The reservoir is awesome as well. The wall was designed by Guy Study. The arrangement of steps and wall fountains is in the manner of those in the gardens of Italian villas. Two bronze tablets on either side of the steps on the west wall give all of the historic information about the reservoir.
You can climb the stairs to the top of the reservoir and walk along the wall that affords great views of Compton Heights, Midtown and Downtown. A great place to walk the dog or jog on grass. Also, a popular spot for sledding.
Moving on to the sculpture called "The Naked Truth" that sits in front of a small pond with a fountain and lily pads. On a side note, this is a great little pond to take the kids to catch crawdads with nets. They are quite prevalent here and are close to the edges.
kids love catching crawdads!
The fountain and base of the pond were recently fixed to sure up its ability to hold water. The lily pads and grasses look better than ever.
Here's the history of the sculpture from the Water Tower and Park Preservation Society website:
The statue called “The Naked Truth,” designated a city landmark in 1969, was controversial before it was even built. It is a memorial to Dr. Emil Preetorius, Carl Schurz and Carl Daenzer, German-American editors of the St. Louis Westliche Post. Adolphus Busch was the major donor, giving $20,000 of the $31,000 cost.
A jury selected a design by sculptor Wilhelm Wandschneider of Berlin. Busch was appalled by the jury’s selection and the controversy over the nudity in the statue prompted great debates. The sculptor refused Busch’s request that the figure be draped.
The jury voted 14 to 12 to accept the original design but said the nude figure should be made of a material other than white marble, to de-emphasize the nudity. The figure is made of bronze.
The statue is a nude figure of a woman seated on a stone bench with arms outstretched, holding torches. The figure symbolizes “Truth” and the torches are for the “enlightenment of Germany and the United States.” The figure of Truth is of bronze in heroic size. The eyes are painted as in some bronze figures of the Greeks and as in many modern German statues. The inscription on the back of the shaft in incised lettering expressing the devotion of German-American citizens to the country of their adoption. This inscription is repeated in German.
The memorial was a gift to St Louis by the German-American Alliance and was unveiled on May 27, 1914.
Moving toward the east side of the park, there is a dog park available to members; sadly per the Water Tower & Park Preservation Society website, the dog park is temporarily closed (as of Feb, 2017.

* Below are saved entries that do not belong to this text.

According to PBE, CdS (space group P63/mmc) (remark: doubtful: it includes the strain energy of another functional's geometry) has an energy relative to the wurtzite structure of 177.2 meV/atom.
According to PET-OMat-S (machine-learned potential), zinc-blende CdSe (space group F-43m) has an energy relative to the wurtzite structure of -0.14 meV/atom.
At the GFN1-xTB (tight binding) level, 3C-SiC (space group F-43m) shows an energy relative to the wurtzite structure of -40.90 meV/atom.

We ran r2SCAN+rVV10 on a free-standing (001) slab of polar orthorhombic (Pca21) Hf0.5Zr0.5O2 with 6 cation layers (spontaneous polarization along c, Hf and Zr on alternating atomic planes, 1 F⁻ per 26 Å² added at the positive surface with an equal number of O exchanged for F at the negative one) (remark: not checked against measurements; rough, as the bare film leaves this phase) and found that its ΔE_rxn per surface charge pair for bare slab + HF → modified slab + H2O is -2.122 eV.
We ran PBEsol on r2SCAN+rVV10 geometries on a free-standing (011) slab of polar orthorhombic (Pca21) HfO2 with 8 cation layers (polar axis c, in-plane lattice relaxed, with areas as cut, with 1 × (OH⁻ added on the positive face and H⁺ added on the negative face) per 37 Å² cell) (remark: not checked against measurements; rough, as the bare film leaves this phase) and found that its total-energy change per pair of compensating surface charges, relative to the bare film, with H2O consumed (negative if favored) is 0.472 eV.
When a t-ZrO2 (110) slab in vacuum (P42/nmc, 4 cation layers) (2 O removed from each face of the 26 Å² slab cell with 2 F added for each one, indexed using cell edges of 3.6, 3.6 and 5.2 Å) is calculated with PBEsol on r2SCAN+rVV10 geometries (remark: not checked against measurements; the film left that phase as it relaxed, and what it became depends on the search; the bare film was held to its symmetry), the total-energy change per oxygen atom of the bare film replaced by 2 F, with uptake of HF and release of H2O (exothermic if negative) is -2.839 eV.
We ran r2SCAN+rVV10 on free-standing wz-AlN(0001) (bulk space group P6_3mc, thickness of 2 cation layers) (2×2 cell, with 3 × (OH⁻ added on the positive face and H⁺ added on the negative face) per 33 Å² cell, faces named by its polarization as cut) (remark: not checked against measurements; the film left that phase as it relaxed, and what it became depends on the search; the phase may yet survive in DFT; rough, as the bare film leaves this phase) and found that its total-energy change per pair of compensating surface charges, relative to the bare film, with H2O consumed (negative if favored) is -2.452 eV.
When free-standing wz-ZnO(0001) (bulk space group P6_3mc, thickness of 3 cation layers) (adsorption of OH⁻ at the positive polar face and H⁺ at the opposite face, each at an areal density of 2 per 36 Å², 2×2 cell) is calculated with LDA on r2SCAN+rVV10 geometries (remark: not checked against measurements; rough, as the bare film leaves this phase), the total-energy change per pair of compensating surface charges, relative to the bare film, with H2O consumed (negative if favored) is -1.050 eV.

Compound & Symmetry & Theory & Result \\
\hline
CoSe₃Y₄ & P2/c & r2SCAN & shear modulus 43 GPa; Young's modulus 106 GPa \\
AgAsGeSe & R3m & r2SCAN & density 5.61 g/cm³; energy above competing phases 78 meV/atom; cohesive energy 3.12 eV/atom; states at Fermi level 0.11 per eV per atom \\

There is a playground and set of swings.
A charming pavilion exists as well.
The park is obviously loved by its neighbors and is in good hands. But, what I would do to improve the current condition and usability of the park would be two things:
1. The tennis courts are in unusable condition. The nets are sagging and the concrete is all cracked and uneven. With all the young people that have recently moved to this part of town, i could really see these courts being used. We don't have tennis courts in this part of town, so I as a resident of nearby Fox Park would come here as well to play.

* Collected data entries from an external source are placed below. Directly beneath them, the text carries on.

{"formula": "MnFe2 intermetallic", "sg": "C2/m", "xc": "r²SCAN", "elastic shear modulus [GPa]": 62.8, "E-modulus [GPa]": 160, "lateral contraction ratio ν": 0.27, "theoretical density [g/cm^3]": 7.49, "bulk modulus of elasticity [GPa]": 116, "A_U": 2.2}
{"formula": "MnCo4 intermetallic", "sg": "I4/m", "xc": "r²SCAN", "volume [Å^3/atom]": 11}
{"formula": "LaAu2Ga2 intermetallic", "sg": "I4/mmm", "xc": "r²SCAN", "Ga 4s orbital occupancy per atom": 1.2, "centre of gravity of the occupied Ga 4s states with respect to the Fermi energy [eV]": -6.78, "Ga 4p orbital occupancy per atom": 2.4, "centre of gravity of the occupied Ga 4p states with respect to the Fermi energy [eV]": -2.95}
{"formula": "NaCdCrCl6", "sg": "P-31c", "xc": "r2SCAN+U+rVV10", "electron effective mass [mₑ]": 17.00}
{"formula": "La4CoInBi intermetallic", "sg": "Cmcm", "xc": "r²SCAN", "Bi 6p partial density of states at the Fermi level per eV per Bi atom": 0.082}
{"formula": "SrMnRhP2 (strontium manganese rhodium phosphide)", "sg": "I-4m2", "xc": "r2SCAN with spin–orbit coupling", "magnetocrystalline anisotropy coefficient [MJ/m³]": 0.49, "MCA energy [meV per magnetic atom]": 0.28}
{"formula": "ZnCr2O4 (zinc chromite)", "sg": "P1", "xc": "r2SCAN+U", "energy above the hull (EAH) [meV atom⁻¹]": 54, "theoretical density [g/cm^3]": 5.34, "experimental value": "ZnCr2O4 (cubic, Fd-3m): density 5.3 g/cm³ (288 K)"}
{"formula": "Ni5Zn2Si", "sg": "I4/mmm", "xc": "HSE06", "calculated bandgap [eV]": 0.0}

The good news just keeps on coming for the park. The tennis courts were rebuilt, complete with new nets, lights and sidewalks leading to the courts. This is a fantastic upgrade and the courts are in regular use. Way to go!
2. I'd remove the ivy and weeds from this building:
I'm not exactly sure what this is, but it is surrounded by fence and barbed wire. It is a beautiful building that should be cleaned up.
Trees have been planted throughout the park and the pavilion is in great condition, adding to the overall charm.
This is clearly one of the premier showcase parks in the city park system. Enjoy!